The movie is a feast for the eyes: impressive 3-D technological, an amazing r-E-creation of a foreign planet Pandora and enough special effect induced explosions to satisfy the most testoteronie among us. The 3-D thing is interesting, a new technology that according to the previews will take over the upcoming movie big features, it's all about creating a film experience in which we experience the movie, feeling like we're in it, participating some way in the story, as if the movie becomes a sort of avatar to free our spirits to experience something different or life differently.
Although seemingly naive, in a post-Cophenhagen Summit world in which our own leaders can't come to some sort of agreement to save, or at least pro-actively care for our environment, the film tells the story of a new-ageish population that saves their planet by fighting tanks and choppers with bows and arrows and a Gaia-unified army of creatures in solidarity. It sure would be great if it was true. The themes of environmentalism, overcoming xenophobic exclusion and racism, and inter-dependence in community ring true in our world wether we say we're Green, New Age, Post-Modern or Followers of Jesus.
The two principal themes of the film: 1) community - finding one's identity by belonging to a larger group and 2) inter-dependence specifically in terms of a Green-focused life of balance; are not actually against Christian teaching, but in fact can be understood as fundamental Christian teachings and even key aspects of the meaning underneath the story of Christmas.

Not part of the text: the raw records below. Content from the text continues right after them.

Simulation summary

Crystal	Symmetry	System	Functional	Remark	Result
CsKInBi	R3m	at 1 GPa	HSE	-	electron band mass 0.40 mₑ
tetragonal FeMgSc2	P4/mmm, no. 123	biaxial ε∥ = +2%, (001) plane	SevenNet-0 (machine-learned potential)	-	average volume per atom 19.8 Å³/atom
double perovskite GeLa2MgO6	-	-	LDA	doubtful	directionally averaged hole effective mass (harmonic mean) 1.642 mₑ
hexagonal Al2BaIn2O7	P63/m, no. 176	at a pressure of 4.5 GPa	HSE	-	C33 283.1 GPa; C44 62.82 GPa; Poisson's ratio (Voigt–Reuss–Hill average) 0.319; polycrystalline longitudinal elastic wave velocity vl 6.722 km/s; speed of sound (shear waves, polycrystal) 3.470 km/s; θD^el 485.4 K
trigonal Cl6NaTi2	P-31m, no. 162	-	LDA	-	calculated Eg 0.00 eV
trigonal Al3Pt2	P-3m1, no. 164	uniaxial strain ∥ [11-20]: +1%	r²SCAN	-	D(E) averaged from about 0.2 eV below to about 0.2 eV above EF 0.166 states/eV per atom; E(ε) − E(0) 1.025 meV atom⁻¹; axial stress under uniaxial loading (tensile positive) 2.086 GPa
TiMo5Ir2	P-4m2	+1.5% uniaxial strain along [100]	vdW-DF-C09	-	calculated Eg 0.00 eV
BaMg2LaCu	P4/mmm	-	HSE	-	D(E) averaged from about 0.2 eV below to about 0.2 eV above EF 0.527 states/eV per atom
hexagonal FeSn8	P-62m, no. 189	-	AM05	-	D(E) averaged from about 0.2 eV below to about 0.2 eV above EF 0.640 states/eV per atom
tetragonal ordered FrNa0.5Li0.5Se	P-4m2, no. 115	-	HSE	-	lattice constant a 4.899 angstrom; unit-cell parameter c 8.227 angstrom; D_calc 5.332 g/cc; nearest-neighbor distance averaged over all atoms 3.143 angstrom; minimum first-shell distance around Na 2.854 angstrom; largest Na–ligand distance in the first coordination shell 2.854 angstrom
NiPtO4	P-3m1	-3% uniaxial strain along [0001]	optB88-vdW	doubtful: the gap is so narrow that the bands may be inverted	electron band mass 1.19 mₑ
tetragonal BaK2O4Pt	I-4m2, no. 119	-	SevenNet-0 (machine-learned potential)	-	GH 21.32 GPa; Hill Young's modulus EH 56.64 GPa; C11 111.2 GPa; C12 59.72 GPa; C13 25.47 GPa; C33 74.28 GPa
tetragonal GaH5Na2	P4/mmm, no. 123	-	AM05	-	calculated Eg 0.29 eV
LaPt3Ge	P4mm	-	PET-OMat-S (machine-learned potential)	-	lowest ω_opt(Γ) (< 0 if imaginary) 65.06 1/cm
monoclinic C6H12N2O4Sn	C2/c, no. 15	-	HISS+SOC	doubtful	electron band mass 8.69 mₑ
monoclinic ordered YGa0.5Al0.5N2	C2/m, no. 12	uniaxial strain ∥ [010]: +1%	r²SCAN	-	average volume per atom 11.7 Å³/atom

Simulation summary

PtTe2Cl6 (space group P-1); HSE06 with spin-orbit coupling; ΔEg (smallest vertical gap minus band gap, HSE06 with SOC): 0.36 eV; HSE06 energy gap without minus with spin-orbit interaction: -0.01 eV
BaMg2Sb2 (space group P-3m1); HSE06 with spin-orbit coupling; ΔEg (smallest vertical gap minus band gap, HSE06 with SOC): 0.79 eV; HSE06 energy gap without minus with spin-orbit interaction: 0.23 eV
Mg3InGaO6 (space group R3m); HSE06 with spin-orbit coupling; ΔEg (smallest vertical gap minus band gap, HSE06 with SOC): 0.09 eV; HSE06 energy gap without minus with spin-orbit interaction: 0.00 eV
Sb3AsS6 (space group Pmc21); HSE06 with spin-orbit coupling; ΔEg (smallest vertical gap minus band gap, HSE06 with SOC): 0.03 eV; HSE06 energy gap without minus with spin-orbit interaction: 0.02 eV
BaAlBO4 (space group Cm); HSE06 with spin-orbit coupling; ΔEg (smallest vertical gap minus band gap, HSE06 with SOC): 0.04 eV; HSE06 energy gap without minus with spin-orbit interaction: 0.00 eV
PtS2 (space group P-3m1); HSE06 with spin-orbit coupling; ΔEg (smallest vertical gap minus band gap, HSE06 with SOC): 0.77 eV; HSE06 energy gap without minus with spin-orbit interaction: -0.07 eV
ordered In0.5Ga0.5As0.5P0.5 (space group R3m); HSE06 with spin-orbit coupling; ΔEg (smallest vertical gap minus band gap, HSE06 with SOC): 0.00 eV; HSE06 energy gap without minus with spin-orbit interaction: 0.12 eV
Cu2HgSiTe2Se2 (space group C2); HSE06 with spin-orbit coupling; ΔEg (smallest vertical gap minus band gap, HSE06 with SOC): 0.00 eV; HSE06 energy gap without minus with spin-orbit interaction: 0.11 eV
- Ti3Co2NiGeSi2 (Pm): DFT (PBEsol) volume per atom 12.8 Å^3/atom
- NiCu5 intermetallic (C2/m), (100) face, 18.4 Å film: RPBE electronic DOS in a window of about ±0.2 eV centered on the Fermi energy 0.466 states/eV per atom
- HfSeTe (P3m1), freestanding sheet, 3 layers: PBE+D3(BJ) (remark: doubtful) E_vac − E_F 4.85 eV
- FeMo2 (P-3m1), (11-20) surface, 10.9 Å film: DFT (PBEsol) net magnetization 0.80 Bohr magnetons per atom
- Ni2GeSi (Pmc2_1), (010) face, 11.5 Å film: DFT (PBE) E_vac − E_F 4.37 eV
- ZrTi2SnTe8 (P2/m), neutral Ti-on-Te antisite (next to 2 Ti and 1 Zr), 24-atom cell: DFT-LDA electronic DOS in a window of about ±0.4 eV centered on the Fermi energy 0.626 states/eV per atom
- BaSrBiCl (P4/mmm): r2SCAN meta-GGA calculated occupied-unoccupied gap 0.015 eV
- TaIrSi2 (Pmn21), (100) surface, 6.2 Å film: DFT-LDA (remark: doubtful: it includes the strain energy of another functional's geometry) surface energy per unit area 1.70 J/m²
- silver gold fluoride AgAuF4 (I4/mcm): r2SCAN meta-GGA a-axis lattice constant 5.702 Å, c-axis lattice parameter 10.77 Å; vs experiment: a = 5.791, c = 10.817 Å (diffraction)
- yttrium scandium indium nitride YSc2InN4 (I-4m2), (100) face, 11.6 Å film: DFT (PBE) calculated minimum direct energy gap 1.015 eV
- hafnium titanium silicide HfTiSi4 (P-1), niobium at the hafnium position (Nb_Hf), 1 in 6: DFT (PBE) electronic DOS in a window of about ±0.4 eV centered on the Fermi energy 0.307 states/eV per atom
- Sn2GeSeTe2 (P3m1), neutral Se interstitial, 24-atom cell: DFT-LDA calculated occupied-unoccupied gap 0.095 eV
- Bi2TeSe (R-3m): DFT (PBEsol) (remark: doubtful) mean Fermi speed 9.713 10⁵ m/s
- copper titanium sulfide Cu4TiS4 (I-42m), (001) face, 20.9 Å film: DFT (PBEsol) ionization energy 5.63 eV
- HfNb2VC4 (R3m), (11-20) surface, 7.9 Å film: PET-MAD-S 1.6 (machine-learned potential) surface energy per unit area 3.49 J/m²
- indium gallium aluminum phosphide InGa2Al3P6 (Cm): DFT (PBEsol) avg. distance from P to its 4 NNs 2.394 Å
- rhombohedral Bi (R-3m), (0001) face, 11.5 Å film: DFT-LDA E_vac − E_F 4.50 eV; vs experiment: Bi (R-3m): work function = 4.17 eV (contact potential)
- BaSrZrTiO6 (F-43m), neutral O vacancy, 30-atom cell: DFT (PBEsol) average outward displacement of the defect's nearest neighbors 0.100 Å, maximum change in position of a host atom 0.112 Å
- Cd2SSe (P3m1), gallium at the cadmium position (Ga_Cd) (next to 4 S), 25% Ga: DFT (PBE) calculated occupied-unoccupied gap 0.000 eV
- SiGe (Pmna): DFT (PBE) a-axis lattice constant 3.970 Å, b lattice parameter 7.948 Å, c-axis lattice parameter 5.597 Å, ρ 3.787 g/cc, mean nearest-neighbor separation 2.404 Å, d_min (non-H atoms only) 2.376 Å
- titanium oxide Ti2O, (10-10) thin film, about 10 Å thick, with Ag for the outermost Ti: PBEsol+U electronic DOS in a window of about ±0.2 eV centered on the Fermi energy 0.684 states/eV per atom
- Au (Fm-3m), (110) surface, 13.0 Å film: DFT (PBEsol) electronic DOS in a window of about ±0.2 eV centered on the Fermi energy 0.277 states/eV per atom
- TiSiC2 (R3m), boron at the carbon position (B_C) (next to 1 Si and 3 Ti), 1 in 14: MS2 (remark: doubtful: it includes the strain energy of another functional's geometry) energy of substitution 2.41 eV
- Cs2GeCS (P-6m2): DFT (PBEsol) E_form 0.31 eV atom⁻¹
| crystal | symmetry | functional | result |
|---|---|---|---|
| C9H14N4O4 | P21 | HSE06 | theoretical least direct gap 4.66 eV; theoretical band gap with spin-orbit coupling 4.61 eV |
| In2W3O12 | Pbcn | HSE06 | theoretical least direct gap 6.18 eV; theoretical band gap with spin-orbit coupling 6.12 eV; theoretical least direct gap with spin-orbit coupling 6.15 eV |
| RbCrMo2O8 | P-3m1 | r2SCAN+U | theoretical least direct gap 3.09 eV |
| SrEuAg2Te2F2 | P4mm | HSE06 | theoretical least direct gap 2.07 eV |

B3LYP-D4/C-PCM gives the intermediate in the aqueous cleavage of the Si-Si bond of SiF-Si at a corner of a ten-atom cage cut from silicon and capped with H, as on a (111) face (a cluster model of silicon) by water (3 further explicit waters, in pure water, associative path; at this point: adduct) an internuclear distance of the scissile Si–Si bond to the leaving group of 2.361 Å, an internuclear separation R(Si–O) of the new bond of 1.788 Å and an angle subtended at the central atom by the added group and the leaving group of 119 deg.
ωB97X-D3(BJ) predicts that gaseous Si2H3⁻ (singlet, anion of: disilenyl radical) has a separation between the silicon atoms of 2.168 Å, a shortest bond distance r(Si–H) of 1.503 Å and a longest Si-H bond of 1.535 Å.
B3LYP-D4/C-PCM predicts that the intermediate in the aqueous cleavage of the Si-Si bond of SiF2-Si on an edge of a ten-atom cage cut from silicon and capped with H, as on a (100) face (a cluster model of silicon) by HF (3 further explicit waters, etchant at 1 mol/L, associative path; at this point: adduct) has an internuclear distance of the scissile Si–Si bond to the leaving group of 2.356 Å.
B3LYP-D4/C-PCM gives the second transition state in the aqueous cleavage of the Si-Si bond of Si(SiH3)F2-SiH3 (a cluster model of silicon) by OH⁻ with N(CH3)4⁺ (3 further explicit waters, etchant at 1 mol/L, its parts already together, associative path; at this point: Si-Si breaks and H transfer) an internuclear distance of the scissile Si–Si bond to the leaving group of 3.474 Å and a magnitude of the imaginary frequency ν‡ of 70 cm⁻¹.
B3LYP-D4/C-PCM predicts that SiH2F-SiH3 dissolved in water (starting species, no attack yet on the dash-marked bond) has an internuclear distance of the scissile Si–Si bond to the leaving group of 2.348 Å.
B3LYP-D4/C-PCM predicts that the second transition state in the aqueous cleavage of the Si-Si bond of Si(OH)3-SiH3 (a cluster model of silicon) by water (helped by H3PO4) (3 further explicit waters, etchant at 1 mol/L, associative path; at this point: Si-Si breaks and 3 H transfers) has an internuclear distance of the scissile Si–Si bond to the leaving group of 3.210 Å and a magnitude of the imaginary frequency ν‡ of 118 cm⁻¹.
B3LYP-D4/C-PCM gives the first transition state in the aqueous oxidation of the Si-Si bond of Si(OH)F2-SiH3 (a cluster model of silicon) by HO2⁻ (3 further explicit waters, etchant at 1 mol/L, multistep oxidation; at this point: Si-O forms and 2 H transfers) an internuclear distance of the scissile Si–Si bond to the leaving group of 2.331 Å, a magnitude of the imaginary frequency ν‡ of 590 cm⁻¹, a silicon–oxygen separation along the forming bond of 2.942 Å and an angle between the incoming and leaving groups at the reaction center of 67 deg.
ωB97X-D3(BJ) predicts that the reaction of RuCl4 with Si2H6 to form Ru(SiH3)Cl3 and SiH3Cl in the gas phase has a d(Si–Si) of the reacting bond in the second reactant of 2.33 Å, a Mayer bond order of the reacting Si–Si bond in the second reactant of 0.95 and a partial atomic charge (Hirshfeld) on the reacting silicon of the second reactant of 0.2 e.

First-principles data

Task: estimate the PBEsol result for CaHfIrZn [F-43m].
Answer: density of states within about 0.2 eV of the Fermi level 0.553 states/eV per atom, mean Fermi velocity 5.454 10⁵ m/s, shear modulus (Hill average) 35.09 GPa, Young's modulus (Hill average) 95.86 GPa, elastic constant C11 164.3 GPa and elastic constant C12 96.73 GPa

Q: What does r2SCAN give for a (101̄0) slab of MgZn2-type HfAl₂ (film thickness 4.5 Å)?
A: The density of states within about 0.2 eV of the Fermi level is 0.767 states/eV per atom.

Q: What does PBE give for a (110) slab of bct Sn [I4/mmm, No. 139] (film thickness 20.1 Å)?
A: The density of states within about 0.2 eV of the Fermi level is 0.589 states/eV per atom.

Q: What does WC give for a (001) slab of Ag (film thickness 10.1 Å)?
A: The density of states within about 0.2 eV of the Fermi level is 0.255 states/eV per atom.

Task: estimate the LDA result for δ′-Ti2N [I41/amd].
Answer: density of states within about 0.2 eV of the Fermi level 0.421 states/eV per atom

Task: estimate the PBE+D3 result for a (110) slab of LaB₆ [Pm3̄m, No. 221] (film thickness 14.7 Å).
Answer: density of states within about 0.2 eV of the Fermi level 0.192 states/eV per atom

Task: estimate the r2SCAN result for V₃B₂ [P4/mbm, No. 127].
Answer: density of states within about 0.2 eV of the Fermi level 0.330 states/eV per atom

Q: What does PBEsol give for HfZr₂N₃ [P3̄m1, No. 164]?
A: The density of states within about 0.2 eV of the Fermi level is 0.304 states/eV per atom.

Q: What does PBE give for a slab model of the (001) surface of Ir (thickness ≈ 10 Å, Pt substituted for the outermost Ir)?
A: The density of states within about 0.2 eV of the Fermi level is 1.166 states/eV per atom.

Task: estimate the r2SCAN result for a two-dimensional structure of 4Hb-TaSe₂ [P6₃/mmc, No. 194] (5 ML).
Answer: density of states within about 0.2 eV of the Fermi level 0.558 states/eV per atom

Task: estimate the PBEsol result for a (001) slab of SrNiO₂ [Cmcm, No. 63] (film thickness 3.7 Å).
Answer: density of states within about 0.2 eV of the Fermi level 0.742 states/eV per atom, spin polarisation near the Fermi level -95.29 % and largest spin moment on one atom 0.700 μB

Task: estimate the PBEsol result for a (100) slab of beta-tin-type InSb [I4̄m2, No. 119] (film thickness 8.7 Å).
Answer: density of states within about 0.2 eV of the Fermi level 0.391 states/eV per atom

Jesus is born to a poor girl, nobody special, from a nothing special town, in a hovel fit, according to human standards, only for animals. The Divine One becomes Human not in a palace, not in a castle, not in the senate, not at an university. The Creator of Life becomes re-presents itself in human terms not as an emperor, king, queen, president, general or prime minister. But as an everyday person, born among the poor, recognized by the shepherds, the poorest of the poor. His identity comes not so much from what he does as who is in relationship with God, just as Christian identity isn't so much a question of personal piety, individual career choice or activism, but rather the fact that we belong to a body, a community, something bigger than us [the is the essence of the church or ekklesia: a community called out]. God becomes like us, a theologian wrote, so that we might in turn become like God. God by becoming human [the doctrine of the incarnation] chooses interdependence, redefining omnipotence as the power to not dominate but to live together, not to monopolize but to live in mutuality, to not dictate but to invite us - and all of creation - to become participants in God's deepest desires for the universe.
That's the shockingly unfamiliar message of what's become all too familiar Christmas. One that is good news in the shattered dreams of Cophenagen and that can be articulated to those who've worn the 3-D glasses required to experience Avatar. Whereas in the myth of Pandora's Box opening it led to destruction and woe, daring to open the theological Pandora's Box posed by the philosophical musings of the movie Avatar can lead to dialogue and deeper understanding.